I feel like based on what I see on facebook and just hear about in my everyday life that people are just constantly so unhappy with their lives. A lot of it is I don't have enough of this or I need more of that. I will be happy when I look this way or when I get this done or when this is over. Wow. Life is for living people lol. It's hard it sucks it makes you scream and cry and pound your fist on the table and think why? Why do these things always happen to me? I feel like finding joy in the journey is a lost art. I think we need to cherish and enjoy the little things like puppies. Puppies are awesome I want one so bad so it can run around and when i get home it will come greet me like "hey dude where ya been I have missed ya!!!" and then I will hold that fluffy little guy and we will be best friends and i will teach him to go potty outside and not chew shoes and clothes and things. It will be awesome! People often tell me I am easily entertained and excited. This is so true lol. I honestly would not want it any other way though because those little things people often look over are what add interest and flair to my otherwise very dull life. I just really feel like if people had the mindset of "hey I am gonna enjoy my freakin life today and nobody is going to stop me!!" then people wouldn't be so sour. Plus it's December the best month of the year! It is my favorite because I love giving treats to people and caroling. And having apple cider. And everything else about his joyous season. So everyone please don't be sad. Or i will come and throw some Christmas cheer right in your face :)
Thursday, December 1, 2011
It's a Bit Chilly
So the world drenched cedar city with snow! Its quite beautimous cause it's just so powdery and fluffy and stuff. But my face goes numb and my hands get cold and it makes my ears hurt a little bit :p but it's ok. You know why? Because I had blueberry pancakes today in the dining hall for breakfast! Cept guess what people. There was only a total of 2 blueberry's in both of my blueberry pancakes other than that they were just kind of this blueish color but it's cool I am still grateful for them anayway :) and there was real fruit not out of a can and bananas it has been a dya of miracles.
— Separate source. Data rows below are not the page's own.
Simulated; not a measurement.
{"material": "amorphous Al₅₀B₄₅Zr₅ oxide", "nominal_atomic_percent": {"Al": 19.8, "B": 17.82, "O": 60.4, "Zr": 1.98}, "how_its_cells_were_made": "The learned potential PET-MAD-S 1.6 cooled 6 melts of about 101 atoms (starting temperature 3100 to 3600 K) at 85 to 100 K/ps, with its pressure corrected to DFT's, to 45% of their starting temperature, and then to 300 K in a few ps. VASP, in r²SCAN+rVV10 without spin, then relaxed each glass's atoms and volume at 0 K. Springs kept the hot anions from pairing. So fast a quench leaves more disorder than a real glass has, and the composition may really crystallise or unmix.", "cells": 6, "density": {"method": "The volume that VASP's r²SCAN+rVV10 gave after the learned potential's quench.", "known_error": "It was 4% from the measured density (root mean square) in 45 oxide glasses and dense films.", "g_per_cm3": 2.79}, "thermal_conductivity": {"method": "Calculated by the harmonic theory of Allen and Feldman, in r²SCAN+rVV10 without spin, by our plane-wave PAW DFT code. That relaxed each cell's atoms again at its volume, to 0.003 eV/Å, and found its force constants by perturbation theory, at 500 eV and Γ. They were interpolated to 4×4×4 wavevectors, with the long-ranged forces of the Born charges. A mode's diffusivity sums its couplings to the others by the heat flux, and we gave that sum's delta function a Gaussian's standard deviation of 1.6 to 1.7 meV, which is four spacings of the lower half of the modes. The modes have Bose–Einstein statistics, and the structure is frozen at every temperature. Anharmonicity, the long free paths of sound waves, any electrons' heat and a film's interfaces are left out.", "known_error": "It usually reads low, and it failed its check on films. For about 55 bulk oxide glasses at room temperature, it gave a median 0.8 of the measured value, and 0.65 to 1.1 for eight in ten. About a quarter of those were measured as diffusivities, which we multiplied by our own heat capacities. For 19 oxide and nitride films the median was 0.8 too, but that range was 0.5 to 1.6, and it predicted the changes between one laboratory's films no better than assuming none. In–Zn and In–Ga–Zn oxides read 0.45 to 0.75, and no oxide of Hf or Zr could be checked. Other temperatures are nearly unchecked, and the cold values can be much lower still, as Si₃N₄'s was at 100 K.", "numerical_tests": "In tests on three to fourteen oxide cells each, other k-points, a higher cutoff or HSE06 moved the value at 300 K by under 2%. Twice the atoms moved Al₂O₃'s by 2%, and SiO₂'s by −1 ± 8%. VASP's force constants, with our own sum, agreed within 3% in two cells.", "cautions": ["Some of these results are doubtful; see the notes after them."], "at_300_k_w_per_m_k": 0.94, "its_standard_error_over_the_cells": 0.03, "by_cell_at_300_k_w_per_m_k": {"1": 0.818, "2": 1.02, "3": 0.915, "4": 0.923, "5": 1.04, "6": 0.923}, "thermal_diffusivity_at_300_k_mm2_per_s": 0.432, "by_temperature_w_per_m_k": {"100 K": 0.419, "150 K": 0.613, "200 K": 0.756, "250 K": 0.861, "300 K": 0.94, "400 K": 1.04, "500 K": 1.11, "600 K": 1.15}, "notes_on_the_results": {"cautions": ["In cell 1, some interpolated modes away from Γ are imaginary, and are left out."]}}, "minimum_thermal_conductivity": {"method": "Cahill and Pohl's formula, for comparison, with the speeds of sound from Voigt's averages of VASP's r²SCAN+rVV10 elastic constants. For those a learned potential proposed how the ions follow a strain.", "known_error": "For about 75 oxides and nitrides, the value at 300 K was a median 1.0 times the measured one, and 0.7 to 1.6 for eight in ten. Such cells' Young's moduli average about a fifth under the measured ones, so the speeds are probably a tenth low.", "longitudinal_and_transverse_speeds_km_per_s": [6.59, 3.63], "at_300_k_w_per_m_k": 1.3, "at_high_temperature_w_per_m_k": 1.5}, "thermodynamics": {"method": "Our harmonic sums over the same r²SCAN+rVV10 modes of our DFT code, at constant volume.", "known_error": "They weren't checked against measurements. They leave out anharmonicity, expansion, the glass transition and the configurational entropy.", "heat_capacity_j_per_g_k": {"100 K": 0.253, "150 K": 0.415, "200 K": 0.558, "250 K": 0.679, "300 K": 0.779, "400 K": 0.93, "500 K": 1.03, "600 K": 1.1}, "vibrational_entropy_at_300_k_j_per_k_and_mole_of_atoms": 13.0, "zero_point_energy_mev_per_atom": 108.0}, "vibrations": {"method": "Our sums over the same harmonic r²SCAN+rVV10 modes and Allen–Feldman diffusivities of our DFT code, with the cells pooled. A participation ratio is 1 where all atoms share a mode's energy equally.", "known_error": "They weren't checked against measurements. In four cells of various glasses, VASP's wavenumbers agreed within about 5 cm⁻¹ (root mean square). So small a cell describes the lowest band poorly, and overstates a localised mode's participation ratio.", "columns": ["per cent of the modes", "their mean diffusivity in mm²/s", "per cent of the conductivity at 300 K", "their mean participation ratio at Γ", "per cent of the infrared intensity at Γ, by the Born charges of every cell"], "by_wavenumber_per_cm": {"0 to 100": [3.9, 0.865, 13.3, 0.34, 0.2], "100 to 200": [11.3, 0.59, 25.2, 0.4, 1.1], "200 to 300": [12.7, 0.5, 22.4, 0.42, 2.8], "300 to 400": [11.4, 0.41, 14.7, 0.41, 4.6], "400 to 500": [9.5, 0.36, 9.3, 0.39, 6.0], "500 to 600": [9.2, 0.3, 6.3, 0.37, 8.6], "600 to 700": [10.1, 0.223, 4.2, 0.32, 10.5], "700 to 800": [8.6, 0.198, 2.5, 0.27, 10.4], "800 to 900": [5.2, 0.186, 1.1, 0.17, 7.0], "900 to 1000": [3.8, 0.089, 0.3, 0.11, 4.2], "1000 to 1100": [3.0, 0.05, 0.1, 0.08, 3.4], "1100 to 1200": [1.6, 0.093, 0.1, 0.06, 6.4], "1200 to 1300": [3.1, 0.139, 0.2, 0.09, 9.7], "1300 to 1400": [2.0, 0.154, 0.1, 0.08, 8.1], "1400 to 1500": [2.6, 0.175, 0.1, 0.06, 9.8], "1500 to 1600": [1.7, 0.227, 0.1, 0.07, 6.2], "1600 to 1700": [0.2, 0.125, 0.0, 0.03, 1.0]}}, "dielectric_response": {"method": "Perturbation theory in r²SCAN+rVV10 by our DFT code, on a shifted 2×2×2 mesh, with the ions' part from the harmonic modes at Γ. One soft mode can dominate that part in a cell, so these are medians over every cell.", "known_error": "These weren't themselves checked against measurements. In 356 oxide cells both constants were a median 2% above those of a method in VASP, whose static constant erred by about 25% against measured oxides. That one was 1.6 to 1.8 times too high for five of nine films with much La or Zr, and only 0.4 to 0.6 of the four highest measured constants, those of Nb₂O₅, SrTa₂O₆, LaLuO₃ and a bismuth borate.", "electronic_dielectric_constant": 2.65, "static_dielectric_constant": 6.93, "mean_born_charges_e": {"Al": 2.82, "B": 2.24, "O": -1.73, "Zr": 4.49}}, "run_times": ["r²SCAN+rVV10 relaxation, perturbation theory with a field and Allen–Feldman sums in our DFT code, 6 runs (101 atoms): 344 to 412 s each on 16 vCPUs (AMD EPYC)."]}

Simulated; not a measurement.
{"formula": "C15H23AlSi", "space_group": "P-1", "property": "effective masses", "method": {"name": "r²SCAN+rVV10 without spin–orbit coupling or phonons, as the bare bands' conductivity masses, averaged over each edge's carriers at 300 K", "program": "The DFT code and BoltzTraP2 26.3.1"}, "notes": ["A carrier's mass is the harmonic mean over directions.", "The distance to the next band is the least at one k-point, among the states within 0.1 eV of the edge.", "Coordinates of k are in the reciprocal axes of the conventional cell.", "The remaining notes are on the crystal's structure and ground state.", "In a crystal of molecules, the gap in r²SCAN+rVV10 was typically 35 to 45% narrower than by G₀W₀ in our tests."], "caution": "Some of these results are doubtful; see the notes after them.", "structure": {"cell": {"a": 9.07, "b": 9.282, "c": 10.426, "alpha": 94.96, "beta": 101.47, "gamma": 118.96}, "sites": [["Al", "2i", 0.119, 0.0616, 0.1159], ["Si", "2i", 0.1273, 0.3795, 0.3378], ["C", "2i", 0.0562, 0.5776, 0.709], ["C", "2i", 0.0873, 0.2404, 0.4622], ["C", "2i", 0.1461, 0.2808, 0.1832], ["C", "2i", 0.1491, 0.1294, 0.9301], ["C", "2i", 0.1856, 0.3707, 0.0865], ["C", "2i", 0.2103, 0.3053, 0.9643], ["C", "2i", 0.2109, 0.0793, 0.8318], ["C", "2i", 0.2729, 0.9626, 0.3348], ["C", "2i", 0.2493, 0.8255, 0.1088], ["C", "2i", 0.2837, 0.9874, 0.1928], ["C", "2i", 0.3093, 0.4161, 0.8916], ["C", "2i", 0.3148, 0.1915, 0.7629], ["C", "2i", 0.3338, 0.5877, 0.4176], ["C", "2i", 0.36, 0.3592, 0.7907], ["C", "2i", 0.4689, 0.1288, 0.2003], ["H", "2i", 0.022, 0.4788, 0.7669], ["H", "2i", 0.0369, 0.8794, 0.5737], ["H", "2i", 0.0836, 0.5352, 0.6203], ["H", "2i", 0.0867, 0.3025, 0.5558], ["H", "2i", 0.1427, 0.863, 0.3358], ["H", "2i", 0.1217, 0.7172, 0.1041], ["H", "2i", 0.1777, 0.6887, 0.7701], ["H", "2i", 0.191, 0.2107, 0.4871], ["H", "2i", 0.1739, 0.9481, 0.8067], ["H", "2i", 0.2111, 0.4998, 0.096], ["H", "2i", 0.3046, 0.0782, 0.4003], ["H", "2i", 0.2536, 0.8362, 0.0057], ["H", "2i", 0.3181, 0.6548, 0.5005], ["H", "2i", 0.3676, 0.9271, 0.3806], ["H", "2i", 0.352, 0.5487, 0.9179], ["H", "2i", 0.3504, 0.7965, 0.1522], ["H", "2i", 0.3576, 0.1473, 0.6863], ["H", "2i", 0.3652, 0.6678, 0.3445], ["H", "2i", 0.4387, 0.4468, 0.736], ["H", "2i", 0.4466, 0.5742, 0.4568], ["H", "2i", 0.4342, 0.9019, 0.7494], ["H", "2i", 0.5022, 0.2502, 0.2576], ["H", "2i", 0.4867, 0.1454, 0.1007]], "relaxed_in": "r²SCAN+rVV10", "starting_structure": "a measured one from the Crystallography Open Database"}, "values": {"electron_mass_mₑ": 4.5, "electron_masses_by_direction_mₑ": {"at 8° from [110]": 1.9, "at 8° from [1−10]": 8.9, "at 6° from the normal to the ab plane": 35}, "electron_density_of_states_mass_mₑ": 4.6, "effective_density_of_conduction_states_at_300_K_per_cm3": 2.5e+20, "conduction_bottom_at": "zone-boundary point k = (0.5, 0, −0.5)", "distance_to_the_next_conduction_band_eV": 0.23, "hole_mass_mₑ": 4.3, "hole_masses_by_direction_mₑ": {"at 14° from [1−10]": 2.1, "at 9° from [111]": 7.0, "at 7° from [11−1]": 12}, "hole_density_of_states_mass_mₑ": 5.1, "effective_density_of_valence_states_at_300_K_per_cm3": 2.9e+20, "valence_top_at": "zone-boundary point k = (0, 0, 0.5)", "distance_to_the_next_valence_band_eV": 0.06}, "ground_state": {"method": "r²SCAN+rVV10", "program": "dft", "energy_above_hull_meV_per_atom": 120, "magnetic_order": "none"}, "notes_on_the_results": {"notes": ["HSE06 puts the valence top near k = (0.13, 0.1, 0.35), so the holes' masses may differ from these.", "The remaining notes are on the crystal's structure and ground state.", "Its volume ends 6% smaller than in the measured structure from which it began. The calculation leaves out thermal and zero-point expansion."], "on_the_method": {"known_error": "We have no test on crystals of molecules or on bands as narrow as its electrons' and holes', whose masses depend strongly on the functional, and whose real carriers often hop as small polarons."}}, "run_times": {"this_property": ["r²SCAN+rVV10 single point with band energies, 6 runs (80 atoms, 18 k-points): from 7 s (bands at 1 k-point) to 66 s (bands at 320 k-points) on 16 vCPUs, summing to 3.2 min.", "BoltzTraP2, band interpolation and Boltzmann transport (80 atoms, 5 bands, 417 irreducible k-points): 4 s on 4 vCPUs (Intel Xeon).", "Together these used 51 vCPU-minutes."]}}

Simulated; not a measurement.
{"formula": "C12H10CdN2O8", "space_group": "P2/c", "property": "point defect", "of": {"defect": "C vacancy", "site_is_one_of": [["C", "4g", 0.2555, 0.3874, 0.3465], ["C", "4g", 0.3155, 0.1327, 0.0033], ["C", "4g", 0.4042, 0.2921, 0.3996], ["C", "4g", 0.4191, 0.2116, 0.9226], ["C", "4g", 0.4377, 0.2908, 0.5297], ["C", "4g", 0.488, 0.2137, 0.1806]]}, "method": {"name": "HSE06 supercell at one k-point, with the atoms held where r²SCAN+rVV10 left them after a search in PBEsol, and corrected for its size", "program": "VASP 6.6.1, with our DFT code for the band gap and the permittivities, and pydefect 0.10.1 for the correction"}, "notes": ["Charges from +2 to −2 were calculated, in a supercell of 132 atoms whose images lie 11.0 Å apart. There, at one mean-value k-point, away from Γ, VASP relaxed 13 defect structures with PBEsol, and then, with r²SCAN+rVV10, the best at each charge that the defect held. A relaxation stops, often at its first step in the second functional, once it is predicted to gain under 4 meV more in the first or 8 meV in the second, and that gain is counted. One that runs out of steps may have up to 50 meV left. The size correction (after Kumagai and Oba) uses a static permittivity of 4.0 to 4.6 by axis. Of the six sites that C has, only three were calculated.", "Only the nearest neighbours are listed, so longer bonds may be left out.", "The remaining notes are on the crystal's structure and ground state.", "The gap in r²SCAN+rVV10 is typically 20 to 30% too narrow, by our tests."], "caution": "Some of these results are doubtful; see the notes after them.", "structure": {"cell": {"a": 8.299, "b": 7.274, "c": 10.585, "beta": 93.49}, "sites": [["N", "4g", 0.3508, 0.131, 0.1302], ["H", "4g", 0.0816, 0.2535, 0.5337], ["H", "4g", 0.1197, 0.1005, 0.6403], ["H", "4g", 0.2014, 0.071, 0.9725], ["H", "4g", 0.3559, 0.3565, 0.5916], ["H", "4g", 0.3853, 0.2082, 0.8222], ["Cd", "2e", 0, 0.5786, 0.25], ["C", "4g", 0.2555, 0.3874, 0.3465], ["C", "4g", 0.3155, 0.1327, 0.0033], ["C", "4g", 0.4042, 0.2921, 0.3996], ["C", "4g", 0.4191, 0.2116, 0.9226], ["C", "4g", 0.4377, 0.2908, 0.5297], ["C", "4g", 0.488, 0.2137, 0.1806], ["O", "4g", 0.0405, 0.1951, 0.6095], ["O", "4g", 0.1315, 0.388, 0.41], ["O", "4g", 0.253, 0.0512, 0.2042], ["O", "4g", 0.2604, 0.4717, 0.2428]], "relaxed_in": "r²SCAN+rVV10", "starting_structure": "a measured one from the Crystallography Open Database"}, "values": {"host_band_gap_eV": 3.53, "stable_charges": [0], "transition_levels": []}, "ground_state": {"method": "r²SCAN+rVV10", "program": "our DFT code", "energy_above_hull_meV_per_atom": 294, "magnetic_order": "none"}, "notes_on_the_results": {"notes": ["VASP then ran HSE06 on two of the defect's structures and on the perfect cell, with the atoms held. Those are the states that were stable in r²SCAN or might become so, and the hybrid hasn't tested any other charge. The valence-band top is the perfect cell's highest level, moved by r²SCAN's step from its k-point to the true top, and the gap of 3.5 eV is HSE06's by our DFT code.", "The defect is neutral at every Fermi level, with no level found in the gap. No positive state was found to be stable in the gap. No negative state was found to be stable in the gap (though the crossing (0/−1) lies only 0.16 eV inside the conduction band).", "Counting from the valence-band top, the study from r²SCAN+rVV10's energies, in the same gap, has no level in the gap.", "At a charge of 0, one H atom nearby moves 1.9 Å, into the empty site, and then has 1 C at 1.10 Å, while 2 other H atoms move 1.0 to 1.3 Å, and 3 atoms have between them formed 1 C–H bond of 1.10 Å and 1 C–C bond of 1.49 Å.", "It didn't settle on every site, so a lower one may have been missed.", "HSE06 often makes so wide a gap too narrow, by a few tenths of an eV or, in the widest, by over 2 eV, so levels may lie further from one edge or both than is given, and one just inside the true gap may be missed.", "The remaining notes are on the crystal's structure and ground state.", "Its volume ends 6% smaller than in the measured structure from which it began. The calculation leaves out thermal and zero-point expansion."], "on_the_method": {"known_error": "This sort of defect wasn't checked systematically, but donors' levels deeper than 0.1 eV were 0.3 eV from measured ones on average, and anion vacancies' 0.5 eV."}}, "run_times": {"this_property": ["Our DFT code, r²SCAN single point, 2 runs (66 atoms): 14 s (18 k-points) and 15 s (75 k-points) on 16 vCPUs (AMD EPYC).", "Our DFT code, r²SCAN single point with band energies, 4 runs (66 atoms): from 11 s (18 k-points, bands at 10 k-points) to 20 s (18 k-points, bands at 46 k-points) on 16 vCPUs, summing to 62 s.", "Our DFT code, HSE06 single point with band energies (66 atoms, 18 k-points, bands at 3 k-points): 5.5 min on 32 vCPUs (Intel Xeon).", "Our DFT code, r²SCAN DFPT Γ-point phonons, permittivity and Born charges with their ground state (66 atoms, 24 k-points, further k-points of its own for the field's response): 4.6 min on 16 vCPUs (Intel Xeon).", "pydefect, finite-size charge corrections, 12 runs: 2 to 4 s each on 4 vCPUs, summing to 33 s.", "Its runs, timed or not, include those on the perfect crystal, and the semilocal search for the defect's structures."]}}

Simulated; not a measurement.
{"formula": "Ba6RhPt2", "space_group": "Pnnm", "property": "orbital make-up of the electronic states", "method": {"name": "r²SCAN, with Löwdin's projections of the states", "program": "our DFT code", "known_error": "In our tests on 61 crystals, our DFT code and VASP agreed within 0.05 eV on a centre and 1 point on a share nine times in ten, but another choice of orbitals often changes a share by 10 to 60% of itself, and typically moves a centre by 0.1 eV, or by 0.3 for an early metal's d and 0.7 for a metal's p."}, "notes": ["Our DFT code projects the states on free atoms' orbitals, made orthogonal by Löwdin's method, and our own script averages over energy, so counts and shares are approximate.", "A shell's centre is the mean energy of the middle 80% of its filled states, over all its element's atoms, and its marks are the means around their 10% and 90% points. Its count includes its share of the bonds, so a formally empty shell has one too.", "Energies are from the Fermi level, and states are counted down to −12 eV, or −17 for Ba 5p. A shell may have gaps between its marks, so its centre is a mean and needn't be a level. Weight in a distant band can pull a mark far out, and the centre too.", "Densities of states are of both spins, and are converged to about 5%, except beside narrow peaks and in dips. Those at the Fermi level are averaged over about 0.1 eV, so beside a steep edge they take in its tail.", "The rest of the states lies in shells that aren't named, such as most elements' outer s, or in no orbital, as between the atoms. Most metals' empty p shells aren't projected on, so their neighbours' counts and shares take in part of that weight.", "The empty d shell of Ba is projected on for the shares, and not for the counts.", "The d shell of Ba is wide enough to take in part of the neighbours' states, so its weight at the Fermi level can be too high.", "These states are calculated without spin–orbit coupling, which would split Ba 5p and Pt 5d."], "structure": {"cell": {"a": 7.475, "b": 7.839, "c": 13.291}, "sites": [["Ba", "4g", 0.212, 0.3268, 0], ["Ba", "8h", 0.2365, 0.833, 0.1643], ["Rh", "2a", 0, 0, 0], ["Pt", "4f", 0, 0.5, 0.1788]], "relaxed_in": "r²SCAN", "starting_structure": "a calculated one from the Alexandria database"}, "values": {"filled_shells": {"Ba 5p": {"electrons_per_atom": 6.0, "centre_eV": -13.93, "lower_mark_eV": -14.2, "upper_mark_eV": -13.7}, "Rh 4d": {"electrons_per_atom": 9.1, "centre_eV": -1.55, "lower_mark_eV": -1.7, "upper_mark_eV": -1.4}, "Pt 5d": {"electrons_per_atom": 9.5, "centre_eV": -2.74, "lower_mark_eV": -2.9, "upper_mark_eV": -2.5}}, "states_at_the_fermi_level_per_eV_per_atom": 0.6, "mean_states_per_eV_per_atom_in_ranges_from_the_fermi_level": {"−1.5 to 0 eV": 0.78, "−0.3 to 0 eV": 0.82, "0 to 0.3 eV": 0.47, "0 to 1.5 eV": 0.9}, "shares_at_the_fermi_level_percent": {"Ba 5d": 65, "Rh 4d": 2, "Pt 5d": 1, "the rest": 32}, "states_at_the_fermi_level_per_eV_per_atom_of_its_element": {"Ba 5d": 0.58, "Rh 4d": 0.098, "Pt 5d": 0.039}}, "ground_state": {"method": "r²SCAN", "program": "our DFT code", "energy_above_hull_meV_per_atom": 15, "magnetic_order": "none"}, "notes_on_the_results": {"notes": ["Within 1.5 eV of the Fermi level the density of states, per eV and atom and averaged over about 0.1 eV, is highest (2.66) at −1.40 eV. It stays above half of that from −1.73 to −1.27 eV, which reaches beyond those 1.5 eV. Unaveraged, it is under 0.002, as in a gap or a very light band, from about −1.17 to −0.92 eV."]}, "run_times": {"this_property": ["Our DFT code, r²SCAN single point with density of states, 2 runs (18 atoms, 75 k-points, 405-point k-mesh for the density of states): 76 to 84 s each on 16 vCPUs (AMD EPYC).", "Of these, the runs added for the analysis of the shells (methods run: r²SCAN) used 22 vCPU-minutes.", "Of these, the runs added for the analysis of the Fermi level (methods run: r²SCAN) used 20 vCPU-minutes.", "A calculation may also rest on runs that weren't added for it."]}}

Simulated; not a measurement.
{"formula": "AgCu3O2", "space_group": "R-3m", "property": "surface energy and band edges", "of": {"face": "(0 1 -1 5)", "terminations": ["half a plane of AgCu, with O at 0.39 Å beneath it as cut", "half a plane of AgCu, with O at 0.39 Å beneath it as cut"]}, "method": {"name": "r²SCAN on a slab", "program": "dft", "known_error": "In our r²SCAN tests on ten faces, ionisation energies were 0.8 eV too low on average and up to 1.7 (MgO and ZnO), and seven faces' affinities 0.4 eV off on average and up to 1.2; the surface energy is untested."}, "notes": ["The cut leaves half of one plane on each side, and a face that ends in a whole plane can have very different values.", "The cut breaks 6.1 Ag–O (2.24 Å) and 2.0 Cu–O (1.82 Å) bonds per nm², besides 6.1 Ag–Cu (2.84 Å) and 4.0 Cu–Cu (2.84 Å) contacts, for the two new faces together.", "The slab's two sides end in the same planes, but their atoms may lie differently, so its energy and stress are their means, and any pair of numbers has one for each.", "The slab is bare and stoichiometric. A learned potential (PET-OMat) chose its cut and starting positions, from which r²SCAN relaxed it, with its middle held. A reconstruction may have been missed.", "The remaining notes are on the crystal's structure and ground state.", "r²SCAN binds monovalent Cu in oxides too weakly against divalent Cu and the metal, by about 0.1 eV for each Cu atom in our test against measurement. So it makes Cu₂O unstable against CuO and Cu, though the real one is stable.", "r²SCAN puts Cu's and Ag's filled d levels too high, so such a compound's gap is typically 0.8 to 1.5 eV too narrow, and can close."], "caution": "Some of these results are doubtful; see the notes after them.", "structure": {"cell": {"a": 5.671, "c": 9.123}, "sites": [["Ag", "3a", 0, 0, 0], ["Cu", "9e", 0.5, 0, 0], ["O", "6c", 0, 0, 0.2457]], "relaxed_in": "r²SCAN", "starting_structure": "a calculated one from the Open Quantum Materials Database", "slab": {"atoms": 120, "thickness_A": 17.1, "surface_cell": {"a": 9.18, "b": 11.34, "gamma": 108.0}}}, "values": {"mean_surface_energy_J_per_m2": 0.54, "ionisation_energy_eV": [5.28, 5.28], "electron_affinity_eV": [4.36, 4.36], "mean_tensile_surface_stress_averaged_over_directions_N_per_m": 0.5, "outer_atoms_move_out_from_slab_middle_A": [{"Cu": -1.1, "Ag": -1.21}, {"Cu": -1.07, "Ag": -1.25}]}, "ground_state": {"method": "r²SCAN", "program": "dft", "energy_above_hull_meV_per_atom": 77, "magnetic_order": "none"}, "notes_on_the_results": {"notes": ["Relaxing forms new Cu–O bonds of 1.89 Å in place of severed ones.", "It moves Cu atoms by up to 1.8 Å, so the values are of a face that has rearranged, and may no longer end as it was cut.", "HSE06 wasn't run on this slab, and so gives no band edges, but it gives the crystal a gap of 1.95 eV.", "Another cut of this face, which the learned potential puts about as low or lower, wasn't calculated to the end or failed a check.", "The remaining notes are on the crystal's structure and ground state.", "The crystal's relaxation moved far from the starting structure."]}, "run_times": {"this_property": ["The learned potential PET-OMat, first guess at the structure, which DFT may not use (6 atoms): 7 s on 4 vCPUs (Intel Xeon).", "The learned potential PET-OMat, screening and relaxations of candidate slabs, 3 runs (at most 128 atoms): from 51 s (1 face) to 8.0 min (12 faces) on 16 vCPUs (AMD EPYC), summing to 15 min.", "r²SCAN relaxation in a fixed cell, 6 runs (cell with vacuum): from 7 s (30 atoms, 16 k-points, 6 steps) to 6.6 min (120 atoms, 6 k-points, 5 steps) on 16 vCPUs, summing to 12 min.", "r²SCAN single point, 7 runs: from 12 s (6 atoms, 300 k-points) to 46 s (30 atoms, 25 k-points, cell with vacuum) on 4 vCPUs (Intel Xeon), summing to 3.4 min.", "r²SCAN single point, 9 runs: from 17 s (30 atoms, 25 k-points, cell with vacuum) to 13 min (120 atoms, 40 k-points, cell with vacuum) on 16 vCPUs, summing to 32 min.", "r²SCAN single point with band energies, 3 runs (cell with vacuum): from 11 s (42 atoms, 25 k-points, bands at 12 k-points) to 11 min (120 atoms, 12 k-points, bands at 14 k-points) on 16 vCPUs, summing to 12 min.", "r²SCAN single point with band energies, 2 runs (6 atoms, bands at 1 k-point): 5 s (200 k-points) and 6 s (175 k-points) on 4 vCPUs (Intel Xeon).", "HSE06 single point with band energies (6 atoms, 175 k-points, bands at 4 k-points): 24 s on 16 vCPUs (Intel Xeon).", "HSE06 single point, 2 runs (30 atoms, 9 k-points, cell with vacuum): 56 s to 1.8 min each on 16 vCPUs (Intel Xeon).", "Together these used 20 vCPU-hours.", "These runs were for 4 cuts of its faces together."]}}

And so as I am writing this certian individuals are ragging on me to make mac and cheese. Look I will get to it in my own freakin good time here people!! Right now I want to listen to all I want for christmas is you by mariah carey and write this blog post. I hope that's ok with you people cause that's what is gonna happen k? Lol sometimes I just hate being told what to do. It's like I have only been in charge of myself and my life for 18 years now so if you think you can just boss me around you can go fall in a ditch cause it's not happening. But other days it's ok lol. Just depends on what mood I am in I guess. It also depends on how condescending the person is being too. I hate when people talk down to me. Lol but yeah it's cool whatever. Hope you all have an awesome day! I am off to kraft some mac!